Sunday, 16 February 2014

The Flight of Birds by Annemarie Cooper

Soaring Penguin Press , London, UK

Reviewed by Susan Jane Sims

 

This is a lovely collection to handle. Congratulations to Soaring Penguin  Press. I was immediately drawn in by the lovely cover depicting birds in acrobatic flight on a grainy grey background.

Now, for the poems themselves. The opener  Early ( p.14) holds the promise of what is to come.  This a poem that barely touches the page yet has a haunting depth to it, setting a tone that continues throughout much of the book; of humankind as both player and accessory in the natural world. In  A shape shifter advises a fugitive (p.16) we are encouraged to consider different guises “toad-safe”, “pike-safe* and “crow-safe” as suitable forms to escape notice.  “Crow-safe” wins out. Crows have a large brain in relation to body size, the largest of all the birds (apart from Ravens) and this leads to the conclusion: “that’s your best bet; human./It’ll mean walking round/with a big heavy brain/but you’ve got your hands free/for the gun”.

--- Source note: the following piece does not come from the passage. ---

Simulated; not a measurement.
{"formula": "Ce(SO4)2·4H2O", "space_group": "Fddd", "property": "infrared spectrum", "method": {"name": "r²SCAN+rVV10, from the harmonic vibrations at Γ and the Born charges, with the response to a field in r²SCAN", "program": "dft", "known_error": "In our tests of r²SCAN on 200 measured infrared and Raman lines of 41 crystals, half of the frequencies were within 1.6% and nine in ten within 7%, soft ones worst, but no intensity was compared with a measurement."}, "notes": ["By symmetry, the optical modes are 16Ag + 17B1g + 18B2g + 18B3g, seen in Raman spectra alone; 16B1u + 17B2u + 17B3u, seen in infrared spectra alone; and 16Au, seen in neither.", "Only a few kinds of bond are examined in naming a mode's motion, so it may also stretch others.", "The lines are at their harmonic, transverse frequencies. Stability away from Γ wasn't calculated. Intensities are areas, averaged over directions and for a mole of the formula as it's written. A relative one has the largest as 100, and is null where symmetry forbids the line. Brackets give the direction of the field that is absorbed. Only the main shares of the kinetic energy are given.", "Harmonic stretches of bonds to H lie several per cent above the real ones.", "The remaining notes are on the crystal's structure and ground state.", "The gap in r²SCAN+rVV10 is typically 20 to 30% too narrow, by our tests."], "caution": "Some of these results are doubtful; see the notes after them.", "values": {"infrared_active_lines": 50, "strongest_line_cm-1": 3289, "its_intensity_km_per_mol": 11196, "total_intensity_km_per_mol": 35936, "highest_polar_longitudinal_frequency_cm-1": 3473, "lines": [{"frequency_cm-1": 20, "symmetry": "B3g", "relative_intensity": null, "raman_active": true, "kinetic_energy": "O 49%, Ce 36%"}, {"frequency_cm-1": 33, "symmetry": "B2g", "relative_intensity": null, "raman_active": true, "kinetic_energy": "O 48%, Ce 38%"}, {"frequency_cm-1": 68, "symmetry": "B3u (∥ a)", "relative_intensity": 0, "raman_active": false, "kinetic_energy": "O 79%"}, {"frequency_cm-1": 70, "symmetry": "B2u (∥ b)", "relative_intensity": 0, "raman_active": false, "kinetic_energy": "O 82%"}, {"frequency_cm-1": 70, "symmetry": "B3g", "relative_intensity": null, "raman_active": true, "kinetic_energy": "O 84%"}, {"frequency_cm-1": 84, "symmetry": "B3u (∥ a)", "relative_intensity": 0, "raman_active": false, "kinetic_energy": "O 79%, Ce 15%"}, {"frequency_cm-1": 95, "symmetry": "Ag", "relative_intensity": null, "raman_active": true, "kinetic_energy": "O 73%, S 25%", "motion": "shifts SO₄ groups"}, {"frequency_cm-1": 98, "symmetry": "B2g", "relative_intensity": null, "raman_active": true, "kinetic_energy": "O 75%"}, {"frequency_cm-1": 105, "symmetry": "B2u (∥ b)", "relative_intensity": 0, "raman_active": false, "kinetic_energy": "O 95%", "motion": "turns SO₄ groups"}, {"frequency_cm-1": 108, "symmetry": "B2g", "relative_intensity": null, "raman_active": true, "kinetic_energy": "O 90%", "motion": "turns SO₄ groups"}, {"frequency_cm-1": 113, "symmetry": "B1g", "relative_intensity": null, "raman_active": true, "kinetic_energy": "Ce 55%, O 36%"}, {"frequency_cm-1": 115, "symmetry": "B3g", "relative_intensity": null, "raman_active": true, "kinetic_energy": "O 48%, Ce 45%"}, {"frequency_cm-1": 125, "symmetry": "B3u (∥ a)", "relative_intensity": 1, "raman_active": false, "kinetic_energy": "O 68%, Ce 21%"}, {"frequency_cm-1": 126, "symmetry": "B3g", "relative_intensity": null, "raman_active": true, "kinetic_energy": "O 91%"}, {"frequency_cm-1": 128, "symmetry": "B1u (∥ c)", "relative_intensity": 0, "raman_active": false, "kinetic_energy": "O 82%", "motion": "turns SO₄ groups"}, {"frequency_cm-1": 128, "symmetry": "B1g", "relative_intensity": null, "raman_active": true, "kinetic_energy": "O 90%", "motion": "turns SO₄ groups"}, {"frequency_cm-1": 138, "symmetry": "Au", "relative_intensity": null, "raman_active": false, "kinetic_energy": "O 74%, S 25%", "motion": "shifts SO₄ groups"}, {"frequency_cm-1": 140, "symmetry": "B3g", "relative_intensity": null, "raman_active": true, "kinetic_energy": "O 81%", "motion": "turns SO₄ groups"}, {"frequency_cm-1": 144, "symmetry": "B2u (∥ b)", "relative_intensity": 3, "raman_active": false, "kinetic_energy": "O 57%, Ce 35%"}, {"frequency_cm-1": 150, "symmetry": "B1g", "relative_intensity": null, "raman_active": true, "kinetic_energy": "O 84%", "motion": "shifts H₂O groups"}, {"frequency_cm-1": 153, "symmetry": "B2g", "relative_intensity": null, "raman_active": true, "kinetic_energy": "O 62%, Ce 24%"}, {"frequency_cm-1": 158, "symmetry": "B3u (∥ a)", "relative_intensity": 2, "raman_active": false, "kinetic_energy": "O 75%"}, {"frequency_cm-1": 160, "symmetry": "B1u (∥ c)", "relative_intensity": 0, "raman_active": false, "kinetic_energy": "O 94%", "motion": "shifts H₂O groups"}, {"frequency_cm-1": 161, "symmetry": "Au", "relative_intensity": null, "raman_active": false, "kinetic_energy": "O 94%", "motion": "shifts H₂O groups"}, {"frequency_cm-1": 164, "symmetry": "Ag", "relative_intensity": null, "raman_active": true, "kinetic_energy": "O 95%", "motion": "shifts H₂O groups"}, {"frequency_cm-1": 169, "symmetry": "B1u (∥ c)", "relative_intensity": 3, "raman_active": false, "kinetic_energy": "O 52%, Ce 38%"}, {"frequency_cm-1": 172, "symmetry": "B1g", "relative_intensity": null, "raman_active": true, "kinetic_energy": "O 68%, Ce 22%", "motion": "shifts H₂O groups"}, {"frequency_cm-1": 173, "symmetry": "B3u (∥ a)", "relative_intensity": 0, "raman_active": false, "kinetic_energy": "O 94%", "motion": "turns SO₄ groups"}, {"frequency_cm-1": 184, "symmetry": "B2g", "relative_intensity": null, "raman_active": true, "kinetic_energy": "O 89%", "motion": "turns SO₄ groups"}, {"frequency_cm-1": 194, "symmetry": "Ag", "relative_intensity": null, "raman_active": true, "kinetic_energy": "O 96%", "motion": "turns SO₄ groups"}, {"frequency_cm-1": 195, "symmetry": "B3g", "relative_intensity": null, "raman_active": true, "kinetic_energy": "O 87%"}, {"frequency_cm-1": 196, "symmetry": "B2u (∥ b)", "relative_intensity": 4, "raman_active": false, "kinetic_energy": "O 69%, Ce 15%"}, {"frequency_cm-1": 208, "symmetry": "B2u (∥ b)", "relative_intensity": 2, "raman_active": false, "kinetic_energy": "O 88%", "motion": "turns SO₄ groups"}, {"frequency_cm-1": 223, "symmetry": "Au", "relative_intensity": null, "raman_active": false, "kinetic_energy": "O 93%", "motion": "turns SO₄ groups"}, {"frequency_cm-1": 226, "symmetry": "B2g", "relative_intensity": null, "raman_active": true, "kinetic_energy": "O 70%, Ce 17%"}, {"frequency_cm-1": 247, "symmetry": "B3g", "relative_intensity": null, "raman_active": true, "kinetic_energy": "O 90%", "motion": "shifts H₂O groups"}, {"frequency_cm-1": 255, "symmetry": "B1g", "relative_intensity": null, "raman_active": true, "kinetic_energy": "O 89%", "motion": "shifts H₂O groups"},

This follows on from a poem with a common-place experience as its theme. We have all held a shell to our ear (Listen, p.14) “Shells are so dry away from the sea” we are told yet contain the fluid sounds of the ocean. Think of the woman whose children have left home, the empty nest will always contain the essence of them and she can  summon these memories at will. This poem is a beautiful metaphor for longing. Longing is again in evidence in  Ghost, (p.12)where  the poet presents the idea of a presence “fresh from death”. A original way of describing  death, it works beautifully  just like the “pebbles” we are left with “falling to the bottom of the glass”. Heaviness contrasted with freshness.

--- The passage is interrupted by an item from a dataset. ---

less the substrate's.", "conduction_offset_eV": "The film's conduction edge less the substrate's.", "work_of_separation_J_per_m2": "The energy to part the interface into two relaxed slabs, with the film still strained.", "shortest_distance_across_A": "The shortest distance between an atom of the substrate and one of the film.", "interface_dipole_eV": "How far joining raises the film's levels against the substrate's, from where a common vacuum level puts them."}, "search": ["the learned potential PET-MAD, with D3's dispersion, relaxed 32 placings, and has a work of separation of 0.79 J/m² for this one", "CdP₂ ends, before relaxing and in one cell of its face, in Cd, P at 0.3 Å, P₂ at 1.5 Å, P at 2.7 Å", "GaN ends, before relaxing and in one cell of its face, in GaN, GaN at 1.6 Å"], "other_endings": [], "bonding": "shortest distance across 2.26 Å (N–Cd, the film's atom first); contacts within 1.17 times their covalent radii and 0.7 Å of both atoms' shortest: N–Cd 3.6 per nm² at 2.26–2.45 Å, Ga–P 3.6 per nm² at 2.40–2.65 Å, Ga–Cd 2.4 per nm² at 2.75 Å", "structure": {"cell_A": [[0.0, 5.402, 0.0], [-15.51, 0.0, 0.0], [0.0, 0.0, 50.4]], "symbols": "Cd P P P P Cd Cd P P P P Cd Cd P P P P Cd Cd P P P P Cd Cd P P P P Cd Cd P P P P Cd Cd P P P P Cd Cd P P P P Cd Cd P P P P Cd Cd P P P P Cd Cd P P P P Cd Cd P P P P Cd Ga N Ga N Ga N Ga N Ga N Ga N Ga N Ga N Ga N Ga N Ga N Ga N Ga N Ga N Ga N Ga N Ga N Ga N Ga N Ga N Ga N Ga N Ga N Ga N Ga N Ga N Ga N Ga N Ga N Ga N Ga N Ga N Ga N Ga N Ga N Ga N Ga N Ga N Ga N Ga N Ga N Ga N Ga N Ga N Ga N Ga N Ga N Ga N Ga N Ga N Ga N Ga N Ga N Ga N Ga N Ga N Ga N Ga N Ga N Ga N Ga N Ga N Ga N Ga N Ga N Ga N Ga N Ga N Ga N Ga N Ga N Ga N", "substrate_atoms": 72, "positions_from_the_learned_potential_A": [[-7.55, 0.64, 6.83], [-5.82, 2.5, 6.54], [-6.93, 3.84, 7.84], [-9.63, 1.5, 7.99], [-8.55, 3.02, 9.1], [-10.33, 4.85, 9.44], [-7.75, 2.16, 11.33], [-5.96, 0.32, 11.66], [-6.98, 4.18, 12.79], [-9.57, 1.23, 12.91], [-8.55, 5.08, 14.04], [-10.34, 3.24, 14.37], [-7.75, 0.54, 16.29], [-5.96, 2.38, 16.62], [-6.98, 3.93, 17.75], [-9.57, 1.48, 17.87], [-8.55, 3.02, 19.0], [-10.34, 4.86, 19.33], [-7.55, 2.27, 21.19], [-5.85, 0.34, 21.62], [-7.06, 4.4, 22.82], [-9.53, 1.48, 22.59], [-8.54, 0.24, 24.01], [-9.95, 3.57, 23.97], [-2.38, 0.64, 6.83], [-0.65, 2.5, 6.54], [-1.76, 3.84, 7.84], [-4.46, 1.5, 7.99], [-3.38, 3.02, 9.1], [-5.16, 4.85, 9.44], [-2.58, 2.16, 11.33],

Annemarie has a wonderful empathy with the natural world, the tree in Spring described as a tenement for a host of birds, all named (The Apple Tree, p.14) in August, becomes a hidden home for insects, the colony brutally exposed when the apple is cut open neither “jump[ing] or “freez[ing” just remaining as they are. Nature, here being observed as unreactive, in unspoken contrast to the human-being who prefers to act rather than be acted upon. The narrator though is keen to make amends and gently places the exposed world on the ground so that the occupants can “relocate” if they wish.

Then there is the cat Kizzy who has relocated in the narrator’s mind (Kizzy between lives, p.17) to the status of star, a common wish for a loved one lost however this poem  successfully avoids sentimentality by using the cat’s voice in playful dialogue and indeed indulging in play itself up there among the meteors. Cats of course are known in myth to have nine lives so the title and the concept is lovely. Kizzy is not dead, simply between lives, waiting for “something more challenging” to come along. A lovely thought and relocation is a known healing concept which helps us to deal with grief.

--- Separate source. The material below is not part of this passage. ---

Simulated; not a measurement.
{"property": "segregation of a dopant, solute or vacancy to a planar fault", "host": "CdTe", "host_structure": "zinc-blende", "fault": "intrinsic stacking fault on (1 1 1)", "guest": "P on a site of Te, at a charge of −1", "series": ["Guests on sites of Te at the intrinsic stacking fault on (1 1 1) in zinc-blende CdTe"], "definition": "A segregation energy is that of the cell with the guest at a site, less that with it at the reference, 8.1 Å from the fault's middle. A negative one means that the fault binds the guest. The cell has a uniform background of opposite charge, and no free carriers. The record is for this charge alone, which needn't be the stable one. The fault is polar: in r²SCAN an electron's potential energy steps by +0.015 eV across it, as the height rises towards the cation face. So a negative guest lies 0.015 eV higher anywhere above the fault, until free carriers screen the step. Its energies are shifted to count from the crystal on the other side, with the repeated cell's own field taken out. Every method takes r²SCAN's step, so they agree more than they otherwise would.", "method": "r²SCAN, with plane waves and PAW, in a fixed periodic cell of 120 sites, in which the faults lie 19 Å apart and the guest 16.1 Å from its images. The learned potential PET-MAD, which knows no charge, relaxed 20 starts, with the guest or its neighbours pushed off each site. r²SCAN relaxed every atom, from each ideal site, shaken and without symmetry. The plane waves faded out smoothly about a cutoff of 390 eV, with Gaussian smearing of 0.01 eV, and energies are taken to zero width. The k-mesh was 2×2×1, shifted off Γ. The DFT code's search for lower electronic states ran on each final structure, and included magnetic ones. HSE06 and PBEsol repeated the main sites as single points on r²SCAN's structures, at 300 and 300 eV. The structures were scaled by 0.990 for PBEsol, which brings the pure host to that functional's own volume. There is no spin–orbit coupling, and no vibration or temperature. Neighbours are listed out to 3.46 Å, or to 1.22 times the nearest one's distance if that is more.", "known_errors": "No segregation energy has been checked against a measurement. Wider or longer cells moved ten guests' energies by 0.003 eV (3%) on average, and at most by 0.019. A search with about three times the starts, and harder shakes, changed one of 32 cases drawn at random by over 0.01 eV: an interstitial H, by 0.08. None of those guests had a lone pair.", "segregation_energy_on_the_site_nearest_the_fault's_middle_eV": {"r2SCAN": 0.028, "HSE06": 0.025, "PBEsol": 0.03}, "agreement": "The methods agree on the sign. They span 0.005, or 18% of their mean size.", "lowest_site_near_the_fault": {"height_ang": -4.27, "segregation_energy_eV": {"r2SCAN": 0.009, "HSE06": 0.008, "PBEsol": 0.011}}, "sites": [{"height_ang": -0.48, "segregation_energy_eV": {"r2SCAN": 0.028, "HSE06": 0.025, "PBEsol": 0.03}, "r2SCAN": {"without_the_guest": {"stacking": "hexagonal", "neighbours_ang": "4 Cd at 2.842", "bader_charge_e": -0.63}, "neighbours_ang": "4 Cd at 2.510", "move_off_the_site_ang": 0.0, "bader_charge_e": -0.84, "gap_on_a_mesh_that_misses_the_band_edges_eV": 2.04}}, {"height_ang": 3.32, "segregation_energy_eV": {"r2SCAN": 0.027, "HSE06": 0.024, "PBEsol": 0.027}, "r2SCAN": {"without_the_guest": {"stacking": "hexagonal", "neighbours_ang": "4 Cd at 2.841", "bader_charge_e": -0.62}, "neighbours_ang": "4 Cd at 2.509", "move_off_the_site_ang": 0.0, "bader_charge_e": -0.84, "gap_on_a_mesh_that_misses_the_band_edges_eV": 2.04}}, {"height_ang": -4.27, "segregation_energy_eV": {"r2SCAN": 0.009, "HSE06": 0.008, "PBEsol": 0.011}, "r2SCAN": {"without_the_guest": {"stacking": "cubic", "neighbours_ang": "4 Cd at 2.841", "bader_charge_e": -0.62}, "neighbours_ang": "4 Cd at 2.509", "move_off_the_site_ang": 0.0, "bader_charge_e": -0.84, "gap_on_a_mesh_that_misses_the_band_edges_eV": 2.08}}, {"height_ang": 7.11, "segregation_energy_eV": {"r2SCAN": 0.016}, "r2SCAN": {"without_the_guest": {"stacking": "cubic", "neighbours_ang": "4 Cd at 2.839", "bader_charge_e": -0.62}, "neighbours_ang": "4 Cd at 2.508", "move_off_the_site_ang": 0.0, "bader_charge_e": -0.83, "gap_on_a_mesh_that_misses_the_band_edges_eV": 2.08}}, {"height_ang": -8.06, "role": "the reference", "stands_at_eV": 0.0, "r2SCAN": {"without_the_guest": {"stacking": "cubic", "neighbours_ang": "4 Cd at 2.839", "bader_charge_e": -0.62}, "neighbours_ang": "4 Cd at 2.508", "move_off_the_site_ang": 0.0, "bader_charge_e": -0.83, "gap_on_a_mesh_that_misses_the_band_edges_eV": 2.1}}], "clean_fault_r2SCAN": {"energy_mJ_per_m2": 9.3, "expansion_along_the_normal_ang": 0.017, "volume_for_each_site_ang3": 35.28}, "perfect_crystal_r2SCAN": {"space_group": "F-43m (216)", "unstrained_cell_to_which_the_indices_refer": {"a_ang": 6.558, "b_ang": 6.558, "c_ang": 6.558, "alpha": 90.0, "beta": 90.0, "gamma": 90.0}, "bulk_modulus_at_fixed_shape_and_sites_GPa": 40, "unstrained_gap_eV": 1.17}, "structures_r2SCAN": {"about": "The atoms are those nearest the guest, in Å from it, with z along the fault's normal.", "cell_ang": [[13.911, -8.031, 0.0], [0.0, 16.063, 0.0], [0.0, 0.0, 18.946]], "at_a_height_of_-0.48_ang": ["P 0.000 0.000 0.000", "Cd 2.049 1.182 0.837", "Cd 0.000 -2.365 0.837", "Cd -2.050 1.180 0.837", "Cd -0.002 -0.002 -2.512", "Te 2.299 1.326 3.732", "Te 2.310 3.954 0.012", "Te -2.310 3.953 0.013", "Te 4.580 0.022 0.012", "Te -2.301 1.327 3.732", "Te -2.269 -3.979 0.013", "Te -0.001 -2.658 3.732", "Te 2.269 -3.980 0.012", "Te -4.581 0.022 0.012", "Te 2.268 1.309 -3.764", "Te -2.270 1.310 -3.765", "Te 0.000 -2.623 -3.765", "Cd -0.001 -0.002 4.735"], "at_the_reference": ["P 0.000 0.000 0.000", "Cd 0.000 0.000 -2.507", "Cd -2.051 -1.182 0.827", "Cd 2.048 -1.185 0.832", "Cd -0.002 2.366 0.830", "Te -2.308 -1.333 3.717", "Te 0.000 -2.621 -3.750", "Te -0.001 2.665 3.719", "Te -2.270 1.310 -3.750", "Te 2.270 1.310 -3.751", "Te 2.308 -1.333 3.720", "Te 4.579 -0.023 0.016", "Te 2.270 3.978 0.017", "Te -2.311 -3.956 0.017", "Te 2.309 -3.956 0.016", "Te -2.272 3.978 0.016", "Te -4.583 -0.022 0.016"]}, "run_times": ["r²SCAN relaxation of the perfect crystal, in the DFT code (2 atoms): 9 s on 8 vCPUs (AMD EPYC).", "r²SCAN relaxation of a fault, with single points of it and of the perfect crystal, in the DFT code, 2 runs (10 to 28 atoms): 30 to 155 s each on 16 vCPUs (AMD EPYC).", "a search of a guest's sites and forms on the learned potential PET-MAD (120 atoms): 46 s on 16 vCPUs (Intel Xeon).", "r²SCAN runs of the wide cell without a guest, in the DFT code, 2 runs (120 atoms): 43 to 125 s each on 16 vCPUs (AMD EPYC, AMD EPYC 9755).", "r²SCAN relaxation and single point of a guest at one site, in the DFT code, 5 runs (120 atoms): 340 to 1,022 s each on 16 vCPUs (AMD EPYC, Intel Xeon).", "HSE06 single points on r²SCAN's structures, in the DFT code (120 atoms): 80 s on one H100.", "PBEsol search for the perfect crystal's volume, in the DFT code (2 atoms): 4 s on 8 vCPUs (AMD EPYC).", "PBEsol single points on r²SCAN's structures, in the DFT code, 4 runs (120 atoms): 119 to 174 s each on 16 vCPUs (AMD EPYC 9755, Intel Xeon 6975P-C)."]}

Annemarie loves to take us close to something, be it adventure, death or perhaps sexual awakening. and then steps back, saying, not yet, not yet. In Magic, p.36, the child narrator is shown the “mouth of the cave/that went all the way down away from the light”. We are told “She showed me the place so I’d know where to come/when I was grown up and the time was right”. Perhaps an illusion here to the myth of Persephone, who was abducted and taken in the underworld. Growing up and becoming a mother is touched upon in Janet after College, (pp.38-39) when Janet appears to be giving up  a creative career as an artist and dressmaker when she gets pregnant but turn it full circle and Janet’s interest in small things of beauty, the universe as “a single cell” was now proven with the “whole new being” inside her growing “cell by cell”. Is it sacrifice or is it the ultimate in creativity? Like many of Annemarie’s poems the strength lies in ambivalence, the positioning of both darkness and light in the same poem, in the same breath.

Overall this is an interesting collection from a promising poet.